The general pattern here is that for simple and “vanilla” scenarios, adapting to continued container evolution is relatively straightforward. As scenarios become more complex and objects (applications in this case) integrate more tightly with the current design, evolving that support over time becomes more difficult. This tighter integration is initially welcomed by the container team as an example of a committed partner. Later generations of the same container team see this tight integration as sclerotic legacy — and generally the “fault” of the object team. (This is of the flavor “you screwed up, you trusted us”.)

OLE is another good test case. Object linking and embedding (OLE) was initially viewed as a major breakthrough in how to build compound documents. OLE 1.0 was fairly simple, with limited goals and limited integration. Essentially objects had a way of persisting their state into the document and a way of displaying their content on the document surface. OLE 2.0 was a frenzy of complexity with a hairy menu-merging mechanism to combine the UI of the host container and object as well as many additional APIs to more tightly integrate the container and object content. In-place activation and drag-and-drop support were a few of the features. That version of the container-object interface essentially crashed on the shoals of complexity from the start, with few new containers or objects that were willing to implement the full API. Despite the limited number of new object types in the ecosystem, the feature added ongoing overhead and container constraints for new feature development for all subsequent versions of the Office applications.

OLE 2.0 is a useful cautionary tale for another reason. The high-level scenario — “insert an editable Excel sheet in a Word document” was simple to state but required an explosion of underlying complexity. Within Microsoft, most pushback on feature ideas would come because of the amount of development time required, not because of the additional complexity introduced. These are often linked but not always.

In fact, ActiveX, supported in Internet Explorer as an extension mechanism for the web, was a significant simplification and trimming of the OLE APIs. It got non-trivial usage for internal line-of-business applications but the lack of a cross-platform solution or a secure distribution mechanism (essentially an app store) doomed it in the longer term.

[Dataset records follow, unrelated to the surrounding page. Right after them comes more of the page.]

Relaxed surfaces of BiOS (Cmce)

Miller indices refer to the conventional cell with roughly a = 13.2 Å, b = 5.8 Å, c = 5.7 Å. A slab's termination, or an adsorbate's site, needn't be the most stable one. Unless it was free, the lattice is the bulk crystal's, which may come from another functional.

A (110) slab (8 Bi, 8 O and 8 S atoms), relaxed in r2SCAN+rVV10:
24
Lattice="5.8156 0 0 0 7.1431 0 0 0 24.1379" pbc="T T F"
S 0.848 5.961 7.106
Bi 2.861 0.695 7.548
O 1.477 2.241 8.189
O 4.158 2.282 8.465
S 5.221 6.267 8.557
Bi 2.839 3.942 8.991
Bi 5.801 1.771 9.77
S 2.308 6.827 9.991
O 1.509 3.53 10.718
O 4.26 3.74 10.825
S 3.709 0.303 11.354
Bi 5.717 5.208 11.6
Bi 2.809 3.127 12.537
S 0.802 0.889 12.784
O 1.352 4.595 13.313
O 4.417 4.805 13.42
S 5.216 1.508 14.147
Bi 2.893 6.564 14.368
Bi 5.747 4.393 15.147
S 2.313 2.068 15.581
O 1.25 6.053 15.673
O 4.385 6.094 15.949
Bi 5.768 0.498 16.59
S 3.756 2.375 17.032

A (310) slab (12 Bi, 12 O and 12 S atoms), relaxed in r2SCAN+rVV10:
36
Lattice="5.8156 0 0 0 10.9152 0 0 0 24.0531" pbc="T T F"
S 2.127 0.773 7.263
Bi 2.855 8.873 7.716
O 1.406 6.937 7.817
S 3.588 1.979 8.095
Bi 2.858 5.355 8.108
O 4.127 7.068 8.103
S 0.737 3.283 8.956
O 4.309 9.561 9.228
Bi 5.767 0.551 9.271
O 1.583 9.185 9.405
Bi 0.031 7.409 9.478
S 5.156 4.474 9.904
S 2.224 5.664 10.705
O 1.612 0.728 10.938
Bi 2.879 2.56 10.926
Bi 2.927 9.876 11.103
O 4.444 0.898 11.193
S 3.714 6.763 11.588
S 0.806 8.047 12.465
O 1.536 2.996 12.86
Bi 0.019 4.934 12.951
Bi 5.787 1.335 13.127
O 4.52 3.167 13.115
S 5.132 9.146 13.348
S 2.249 10.336 14.149
O 4.491 5.625 14.648
Bi 2.939 7.401 14.575
Bi 2.859 3.344 14.783
O 1.401 5.249 14.825
S 3.644 0.611 15.097
Bi 5.766 9.454 15.945
S 0.68 1.915 15.958
O 1.219 7.742 15.95
O 4.313 7.873 16.236
Bi 5.763 5.937 16.337
S 5.035 3.121 16.79

A (401) slab (16 Bi, 16 O and 16 S atoms), relaxed in r2SCAN+rVV10:
48
Lattice="5.836 0 0 2.918 13.3339 0 0 0 25.1102" pbc="T T F"
Bi 2.912 2.699 7.481
S 6.14 12.685 7.575
O 4.251 4.467 7.744
O 1.576 4.439 7.813
S 3.581 10.717 8.014
Bi 2.894 6.175 8.091
Bi 5.524 0.005 8.52
S 2.191 9.389 8.693
O 4.411 2.072 8.944
S 5.084 8.02 9.029
O 1.543 2.122 9.082
Bi 5.828 3.9 9.288
Bi 5.75 11.143 9.778
S 6.518 6.868 9.895
O 7.529 12.791 10.369
S 3.576 5.721 10.648
O 4.542 12.854 10.59
Bi 2.795 1.375 10.759
S 2.221 4.425 11.462
Bi 2.872 8.674 11.561
O 4.26 10.394 11.837
O 7.327 10.42 11.901
Bi 2.953 12.176 12.104
S 5.036 3.124 12.269
S 0.8 1.949 12.841
Bi 5.801 6.231 13.006
O 7.263 7.986 13.21
O 4.494 8.013 13.273
Bi 5.882 9.733 13.55
S 3.615 0.648 13.648
Bi 3.041 3.698 14.351
O 4.212 5.553 14.52
S 5.178 12.685 14.462
O 7.061 5.616 14.741
S 8.072 11.539 15.215
Bi 3.004 7.264 15.332
Bi 5.844 1.172 15.823
O 4.293 2.951 16.028
S 3.67 10.387 16.081
O 1.425 3.001 16.166
S 6.563 9.018 16.417
Bi 6.148 5.068 16.59
Bi 5.86 12.232 17.019
S 5.173 7.69 17.096
O 4.26 0.634 17.298
O 1.585 0.606 17.366
S 2.614 5.722 17.536
Bi 2.924 2.373 17.629

A (111) slab (12 Bi, 12 O and 12 S atoms), relaxed in r2SCAN+rVV10:
36
Lattice="7.1431 0 0 2.384 7.8864 0 0 0 24.9997" pbc="T T F"
Bi 4.171 3.182 7.504
S 2.774 5.634 7.525
Bi 5.353 7.02 7.509
O 5.819 4.728 7.827
O 4.314 0.872 7.906
S 0.98 0.795 8.308
S 1.633 2.727 8.608
S 2.088 5.809 9.467
O 4.73 2.999 9.572
O 5.918 6.774 9.612
Bi 5.16 0.607 9.879
Bi 6.464 4.541 9.857
Bi 2.997 3.331 11.2
Bi 4.159 7.252 11.254
O 3.62 1.155 11.424
S 7.505 2.015 11.539
O 4.714 5.015 11.593
S 8.646 7.066 12.423
S 8.024 5.109 12.577
O 4.813 7.16 13.406
S 6.781 2.273 13.461
O 3.523 3.134 13.576
Bi 5.368 4.923 13.745
Bi 4.146 0.958 13.8
Bi 1.983 3.682 15.12
Bi 3.063 7.634 15.143
O 2.413 1.29 15.427
O 3.609 5.401 15.387
S 7.439 6.366 15.533
S 5.51 1.561 16.392
S 6.163 3.493 16.691
O 2.829 3.417 17.093
O 3.709 7.447 17.173
Bi 2.973 1.106 17.496
Bi 4.175 5.155 17.49
S 6.753 6.541 17.475

A (311) slab (16 Bi, 16 O and 16 S atoms), relaxed in r2SCAN+rVV10:
48
Lattice="8.2389 0 0 2.0381 8.9828 0 0 0 24.988" pbc="T T F"
S 4.154 1.889 7.151
O 2.033 6.009 7.541
O 6.159 6.087 7.728
Bi 6.091 3.842 7.975
Bi 2.093 3.859 8.02
S 7.19 1.037 8.074
S 1.008 0.918 8.192
Bi 4.013 6.886 8.243
Bi 8.141 6.84 8.262
S 4.085 0.56 8.738
O 4.054 4.699 8.777
O 8.261 4.67 8.855
O 6.066 3.388 10.111
O 2.105 3.36 10.231
S 2.146 7.731 10.306
Bi 6.128 1.113 10.7
Bi 1.914 1.041 10.837
S 5.167 7.149 10.836
S 7.225 7.135 10.888
Bi 8.259 4.138 11.05
Bi 4.124 4.104 11.156
O 8.182 1.983 11.437
O 4.297 2.024 11.8
S 2.014 6.38 11.86
S 6.167 4.955 13.128
O 1.846 0.328 13.188
O 6.2 0.368 13.551
Bi 4.057 7.231 13.832
Bi 8.161 7.196 13.938
S 0.956 4.2 14.1
Bi 4.229 1.311 14.151
S 3.014 4.185 14.152
Bi 8.254 1.239 14.288
S 6.035 3.604 14.682
O 6.076 7.975 14.757
O 2.115 7.946 14.877
O 8.159 6.665 16.133
S 2.058 1.792 16.25
O 4.127 6.636 16.211
Bi 4.168 4.449 16.745
Bi 8.279 4.495 16.726
S 5.135 1.434 16.796
S 7.192 1.315 16.914
Bi 2.09 7.492 17.013
Bi 6.088 7.475 16.968
O 2.022 5.247 17.26
O 6.148 5.326 17.447
S 1.989 0.463 17.837

A (100) slab (16 Bi, 16 O and 16 S atoms), relaxed in r2SCAN+rVV10:
48
Lattice="5.836 0 0 0 11.6311 0 0 0 27.4998" pbc="T T F"
S 4.02 7.295 7.171
S 0.892 5.036 7.414
S 2.478 3.631 7.464
S 2.839 8.821 7.953
Bi 2.996 5.727 9.132
Bi 0.226 8.495 9.181
Bi 0.159 3.129 9.276
Bi 2.907 11.591 9.403
O 1.226 10.32 10.164
O 4.533 1.538 10.417
O 4.551 4.424 10.38
O 1.42 7.149 10.387
O 1.751 1.325 10.615
O 1.446 4.158 10.627
O 4.594 7.435 10.597
O 4.129 10.444 10.675
Bi 0.011 0.037 11.622
Bi 3.064 2.808 11.653
Bi 0.06 5.822 11.665
Bi 3.117 8.674 11.659
S 5.087 9.424 13.565
S 2.246 10.895 13.609
S 3.692 0.733 13.697
S 0.767 2.195 13.713
S 3.652 6.56 13.694
S 0.725 7.995 13.712
S 5.169 3.676 13.8
S 2.16 5.149 13.838
Bi 0.138 0.129 15.744
Bi 2.975 8.741 15.747
Bi 2.923 2.896 15.784
Bi 0.197 5.892 15.752
O 1.209 4.119 16.731
O 4.665 1.61 16.788
O 1.674 7.132 16.812
O 4.362 10.403 16.781
O 1.616 1.396 16.984
O 4.335 7.417 17.025
O 1.636 10.134 17.029
O 4.138 4.241 17.247
Bi 5.821 2.972 18.002
Bi 3.074 11.434 18.128
Bi 3.144 6.068 18.231
Bi 0.075 8.84 18.276
S 5.752 5.739 19.452
S 5.395 10.932 19.946
S 3.806 9.53 19.997
S 1.093 7.266 20.237

A (311) slab (16 Bi, 16 O and 16 S atoms), relaxed in r2SCAN+rVV10:
48
Lattice="8.2389 0 0 2.0381 8.9828 0 0 0 26.5679" pbc="T T F"
S 3.202 8.126 6.435
Bi 6.417 0.527 7.537
Bi 1.986 1.359 7.551
S 1.831 7.342 7.761
O 4.208 0.881 8.085
O 8.089 1.678 8.225
O 1.965 0.668 9.543
S 6.157 5.162 9.635
O 6.244 0.395 9.691
Bi 4.163 1.186 10.253
S 3.07 4.398 10.274
Bi 4.012 7.049 10.329
S 1.009 4.343 10.371
Bi 8.141 6.934 10.359
Bi 8.212 1.286 10.468
O 6.083 8.099 10.988
S 6.167 3.657 11.052
O 2.152 8.024 11.17
O 4.223 6.549 12.486
O 8.122 6.632 12.47
S 2.085 2.16 12.567
Bi 4.161 4.25 13.106
S 5.147 1.457 13.196
Bi 8.3 4.272 13.201
S 7.197 1.376 13.372
Bi 6.082 7.544 13.367
Bi 1.982 7.566 13.462
S 2.02 0.673 14.001
O 6.26 5.184 14.098
O 1.92 5.267 14.081
O 3.991 3.792 15.398
S 8.215 8.16 15.516
O 8.299 3.717 15.58
Bi 4.132 1.548 16.1
Bi 2.131 4.767 16.239
Bi 6.241 4.882 16.209
S 5.134 7.473 16.197
Bi 8.181 1.648 16.315
S 3.073 7.418 16.294
O 6.1 2.439 16.877
S 8.225 6.655 16.933
O 2.14 2.165 17.025
O 4.255 1.156 18.343
O 8.136 1.952 18.482
S 4.312 4.474 18.807
Bi 2.119 1.475 19.017
Bi 5.927 2.306 19.031
S 2.941 3.69 20.132

A (110) slab (12 Bi, 12 O and 12 S atoms), relaxed in r2SCAN+rVV10 with the first 16 atoms held:
36
Lattice="5.8156 0 0 0 7.1431 0 0 0 29.4648" pbc="T T F"
S 3.649 0.3 11.408
Bi 0 5.258 11.581
Bi 2.908 3.077 12.557
S 0.741 0.892 12.73
O 1.454 4.738 13.344
O 4.362 4.789 13.457
S 5.075 1.492 14.072
Bi 2.908 6.45 14.245
Bi 0 4.269 15.22
S 2.167 2.084 15.393
O 1.454 5.93 16.008
O 4.362 5.981 16.12
S 3.649 2.684 16.735
Bi 0 0.499 16.908
Bi 2.908 5.461 17.884
S 0.741 3.276 18.057
S 0.852 5.923 7.196
Bi 2.863 0.708 7.593
O 1.492 2.263 8.236
O 4.169 2.285 8.479
S 5.188 6.228 8.611
Bi 2.852 3.962 8.994
Bi 5.804 1.851 9.838
S 2.291 6.821 10.005
O 1.477 3.598 10.714
O 4.33 3.703 10.847
O 1.422 7.016 18.618
O 4.385 7.121 18.751
S 5.199 3.898 19.459
Bi 2.896 1.725 19.627
Bi 5.76 6.757 20.471
S 2.28 4.491 20.854
O 1.261 1.291 20.986
O 4.4 1.313 21.228
Bi 5.771 2.868 21.872
S 3.76 4.796 22.269

A (101) slab (24 Bi, 24 O and 24 S atoms), relaxed in r2SCAN+rVV10 with the first 24 atoms held:
72
Lattice="5.836 0 0 0 14.2779 0 0 0 29.421" pbc="T T F"
Bi 0 2.884 12.541
Bi 0 10.023 12.541
S 2.183 5.072 12.706
S 3.653 12.211 12.706
O 1.521 1.201 13.383
O 4.439 1.201 13.383
O 1.397 8.34 13.383
O 4.315 8.34 13.383
S 3.653 4.468 14.059
S 2.183 11.607 14.059
Bi 0 6.657 14.224
Bi 0 13.796 14.224
Bi 2.918 1.699 15.197
Bi 2.918 8.838 15.197
S 0.735 3.888 15.362
S 5.101 11.026 15.362
O 1.397 0.016 16.038
O 4.315 0.016 16.038
O 1.521 7.155 16.038
O 4.439 7.155 16.038
S 5.101 3.284 16.715
S 0.735 10.423 16.715
Bi 2.918 5.472 16.88
Bi 2.918 12.611 16.88
S 3.748 0.105 7.204
S 2.088 7.244 7.204
Bi 0.104 5.285 7.583
Bi 5.732 12.424 7.583
O 1.43 3.687 8.246
O 4.406 10.826 8.246
O 4.596 3.763 8.467
O 1.24 10.902 8.467
S 3.586 6.92 8.593
S 2.25 14.059 8.593
Bi 0.036 2.033 8.971
Bi 5.8 9.172 8.971
Bi 2.992 4.151 9.837
Bi 2.844 11.29 9.837
S 0.62 6.345 9.989
S 5.216 13.484 9.989
O 1.316 2.277 10.782
O 4.279 2.383 10.778
O 4.52 9.416 10.782
O 1.557 9.522 10.778
S 5.108 5.655 11.373
S 0.728 12.794 11.373
Bi 2.882 0.762 11.579
Bi 2.954 7.901 11.579
Bi 0.036 0.455 17.842
Bi 5.8 7.594 17.842
S 2.19 2.701 18.048
S 3.646 9.84 18.048
O 1.361 5.973 18.643
O 4.233 6.079 18.639
O 4.475 13.112 18.643
O 1.602 13.218 18.639
S 3.538 2.011 19.432
S 2.298 9.15 19.432
Bi 0.074 4.205 19.584
Bi 5.762 11.344 19.584
Bi 2.954 6.323 20.45
Bi 2.882 13.462 20.45
S 0.668 1.436 20.828
S 5.168 8.575 20.828
O 1.678 4.593 20.954
O 4.158 11.732 20.954
O 4.348 4.669 21.175
O 1.488 11.808 21.175
Bi 3.022 3.071 21.838
Bi 2.814 10.209 21.838
S 5.006 1.112 22.217
S 0.83 8.251 22.217

A (401) slab (24 Bi, 24 O and 24 S atoms), relaxed in r2SCAN+rVV10 with the first 24 atoms held:
72
Lattice="5.836 0 0 2.918 13.3339 0 0 0 30.7975" pbc="T T F"
S 0.735 1.89 12.917
Bi 5.836 6.083 12.935
O 4.439 7.935 13.266
O 7.357 7.935 13.266
S 3.653 0.646 13.615
Bi 5.836 9.787 13.597
S 5.101 12.688 14.339
Bi 2.918 3.547 14.357
O 1.397 5.399 14.688
O 4.315 5.399 14.688
Bi 2.918 7.251 15.019
S 8.019 11.444 15.036
Bi 5.836 1.01 15.779
S 3.653 10.151 15.761
O 1.521 2.862 16.11
O 4.439 2.862 16.11
Bi 5.836 4.714 16.441
S 6.571 8.907 16.458
S 5.101 7.615 17.183
Bi 5.836 11.807 17.201
O 1.397 0.326 17.531
O 4.315 0.326 17.531
Bi 2.918 2.178 17.862
S 2.183 6.371 17.88
Bi 2.894 2.729 7.486
S 6.131 12.659 7.543
O 1.571 4.454 7.847
O 4.243 4.492 7.776
S 3.56 10.74 7.986
Bi 2.898 6.187 8.167
Bi 8.446 13.308 8.485
S 2.162 9.407 8.677
O 4.365 2.078 8.958
O 1.53 2.108 9.075
S 5.041 7.979 9.12
Bi 5.821 3.871 9.306
Bi 5.755 11.121 9.725
S 6.495 6.847 10.003
O 7.482 12.814 10.332
O 4.528 12.833 10.566
Bi 2.838 1.3 10.713
S 3.549 5.674 10.747
S 2.178 4.369 11.52
Bi 2.856 8.693 11.528
O 4.24 10.371 11.939
O 7.27 10.395 11.901
Bi 2.944 12.174 12.122
S 5.083 3.146 12.255
S 3.671 5.115 18.543
Bi 2.892 9.421 18.675
O 4.402 11.2 18.897
O 7.432 11.224 18.859
S 6.576 3.892 19.277
Bi 2.98 12.902 19.27
S 5.205 2.587 20.05
Bi 5.916 6.961 20.084
O 7.144 8.762 20.231
O 4.19 8.781 20.466
S 2.259 1.414 20.795
Bi 5.917 10.473 21.072
Bi 2.933 4.39 21.491
S 3.713 0.282 21.677
O 1.388 6.153 21.722
O 4.389 6.183 21.839
S 3.674 12.187 22.12
Bi 3.225 8.287 22.313
Bi 5.856 2.074 22.63
S 8.112 10.855 22.812
O 1.347 3.807 22.95
O 4.511 3.769 23.021
Bi 5.86 5.532 23.311
S 5.541 8.936 23.255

I’m being a little unfair to OLE. There is no successful example of an object-embedding technology for editable documents. Just achieving sufficient baseline functionality to give the appearance of a consistent holistic document results in an astounding degree of complexity in the container-object interface. This dooms the effort early on. The battle between extensible compound documents and monolithic documents has been won by the monolith exactly because of these complexity challenges.

HTML has seen success with a very simple embedding approach using IFRAME’s, but this omits all the complexity of editing which would add an immense degree of additional feature requirements.

I have no “solution” for the tensions described here — they are really inherent to the structure of the design challenge. Knowing the tension exists can be helpful in balancing where you want to create tighter integration as you add new features and where you want to avoid that binding and the future constraints it implies — perhaps by saying “no” to some feature request or at the least recognizing that the bar should be high to OK these types of features. For any specific feature, there are often ways to minimize the assumptions made across this interface while still achieving the feature goals. That is obviously the goal for any API design but plays an even bigger role in problems of this form.